It’s important to remember that the ability to freely vote is the most sacrosanct stockholder right in Delaware and practically all states. That said, ANBs do serve the legitimate corporate and policy objective of protecting a company from insurgent ambush with little or no advance warning or information so that a company has a reasonable time to react, vet the situation and inform itself as to any corporate risk implications, and to ensure that stockholders have adequate disclosure of the Board’s assessment and recommendations to fully inform their voting decisions.

Like many things, there is a delicate legal and commercial balancing act here, and provisions that on their face (or as applied) operate inequitably to frustrate or unduly impede the proxy machinery will be highly suspect if challenged. ANB “technology” has evolved quite a bit over the last 10 years and the informational requirements have been expanded significantly since the early generation versions of these bylaws.

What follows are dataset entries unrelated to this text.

Simulation summary

Task: estimate the r²SCAN result for KNaTeBr₆ in P312.
Answer: ΔEf -1.19 eV/atom

Task: estimate the GGA-PBEsol result for VRuCuZn in F-43m.
Answer: ΔEf -0.01 eV/atom

Task: estimate the r²SCAN result for Ru₂GeSi in Fm3̄m.
Answer: ΔEf -0.41 eV/atom

Task: estimate the PBEsol+D3(BJ) result for SrCu4Ag in R3m.
Answer: ΔEf 0.09 eV/atom

Task: estimate the PET-OMat-S (machine-learned potential) result for Mg₂ZnCdSe₄ in Cm.
Answer: ΔEf -0.95 eV/atom

Q: What does r2SCAN+SOC give for InGa3N2As2 in R3m?
A: The ΔEf is -0.02 eV/atom.

Q: What does rMS-RPBEl give for Ba₂Au₃Si in Pmm2?
A: The ΔEf is -0.64 eV/atom.

Task: estimate the TPSS result for CaLaTeSe in R3m (remark: doubtful: it includes the strain energy of another functional's geometry).
Answer: ΔEf -1.85 eV/atom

Q: What does r²SCAN give for Na3LiSn2O6 (C2/m, No. 12)?
A: The energy above hull (E_hull) is 20 meV/atom, the cohesion energy is 4.31 eV atom⁻¹, the mass per unit volume is 4.90 g/cm³ and the SOC-corrected formation energy is -1.943 eV atom⁻¹.

Q: What does r²SCAN give for La5PdCu2 (I4/mcm, No. 140)?
A: The principal component of the electric field gradient at the palladium site is -7.33 ×10²¹ V/m², the EFG asymmetry (Pd) is 0.00, the unsigned quadrupole coupling constant (QCC) of Pd is 117 MHz, the highest Pd NQR frequency is 35.1 MHz, the principal component of the electric field gradient at the copper site is 5.44 ×10²¹ V/m² and the EFG asymmetry (Cu) is 0.33.

Q: What does r²SCAN give for YZr2Rh2 (I4/mmm)?
A: The Y 4d PDOS per atom integrated over occupied states is 1.8, the yttrium 4d band centre (filled states only, Fermi level at zero) is -1.81 eV, the Zr 4d PDOS per atom integrated over occupied states is 3.0, the zirconium 4d band centre (filled states only, Fermi level at zero) is -2.10 eV, the Rh 4d PDOS per atom integrated over occupied states is 8.3 and the rhodium 4d band centre (filled states only, Fermi level at zero) is -2.92 eV.

Task: estimate the r²SCAN result for Co2FeSi (Fm-3m, No. 225).
Answer: Co 3d PDOS per atom integrated over occupied states 7.9, cobalt 3d band centre (filled states only, Fermi level at zero) -3.04 eV, Fe 3d PDOS per atom integrated over occupied states 6.6, iron 3d band centre (filled states only, Fermi level at zero) -4.06 eV, Si 3p PDOS per atom integrated over occupied states 3.3 and silicon 3p band centre (filled states only, Fermi level at zero) -5.23 eV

Simulation summary

[DD-r2SCANH] Zn2STe (R3m, no. 160), Sb_S defect (site 1 of 2), substitution level 1/8: calculated gap between filled and empty levels = 0.000 eV
[DFT (PBEsol)] Fe4OF7 (Imm2), Os substituting for Fe (site 1 of 3), 1 in 12 (remark: doubtful: the moment doesn't fit the electron count, so bands are partly filled on this k-mesh): calculated gap between filled and empty levels = 0.000 eV
[DD-r2SCANH] RbCl2 (I4/mmm), S substituting for Cl (6-fold site), 1 in 20: calculated gap between filled and empty levels = 3.094 eV, net spin moment of the cell = 1 μB, largest spin moment on one atom = 0.432 μB
[DFT (PBEsol)] stannite-type copper zinc tin sulphide, Be_Zn defect, substitution level 1/4: calculated gap between filled and empty levels = 0.000 eV
[DFT (r2SCAN)] MgAl2O4 (magnesium aluminium oxide) (I4_1/amd, no. 141), Se_Al defect, substitution level 1/8: calculated gap between filled and empty levels = 1.133 eV
[DFT (r2SCAN)] In4As3Sb (Pmm2, no. 25): calculated gap between filled and empty levels = 0.000 eV
[hybrid DFT (HSE06)] Ge5Si (C2, no. 5), V_Ge^{0} defect (site 2 of 6), supercell size: 48 atoms: calculated gap between filled and empty levels = 0.197 eV
[HSE06+D3(BJ)] WSSe (Pnma, no. 62), V_W^{0} defect, supercell size: 24 atoms (remark: doubtful: the k-mesh, or the interpolation on it, may be too coarse): calculated gap between filled and empty levels = 0.000 eV
[DFT (PBEsol)] CaSb (R3m, no. 160): calculated gap between filled and empty levels = 0.000 eV
[ωB97X] Cs2ScCl5 (P4/mmm, no. 123), Hf_Sc defect, substitution level 1/4: calculated gap between filled and empty levels = 5.224 eV, net spin moment of the cell = 1 μB, largest spin moment on one atom = 0.690 μB
[DFT (LDA)] stannite Cu2HgSnS4, Ge_Cu defect, substitution level 1/8: calculated gap between filled and empty levels = 0.000 eV
[hybrid DFT (HSE06)] Y2SSe2 (Cmcm, no. 63), V_Y^{0} defect (6-fold site), supercell size: 30 atoms: calculated gap between filled and empty levels = 0.000 eV
[DFT (LDA)] InGaAlSb3 (P3m1, no. 156), Hg_In defect (site 1 of 2), substitution level 1/6: calculated gap between filled and empty levels = 0.000 eV
[r2SCAN+rVV10] pilsenite (Bi4Te3) (R-3m), Pb substituting for Bi (6-fold site), 1 in 16: calculated gap between filled and empty levels = 0.000 eV
[vdW-DF3-opt1] In5Al2PAs6 (Imm2, no. 44): calculated gap between filled and empty levels = 0.179 eV
[DFT (PBEsol)] Mo3InS3 (P63/m), neutral Mo-on-In antisite, 28-atom cell: calculated gap between filled and empty levels = 0.110 eV
[DFT (r2SCAN)] NaAgTl2F6 (R3), Cd substituting for Tl (6-fold site), 1 in 6: calculated gap between filled and empty levels = 0.391 eV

Borrowing from improvements in rights plan (poison pill) technology , the inclusion in ANBs of requirements to disclose the existence of synthetic securities (and similar derivatives) arrangements is commonplace and, in more rare instances, a few aggressive companies have introduced “wolf pack” disclosure requirements and covenants. Like all organic (or contractual – e.g., rights plans) shark repellents, ambiguities and overreach generally will be construed against the company (most especially because these devices are implemented via unilateral board action). The court reached the correct result.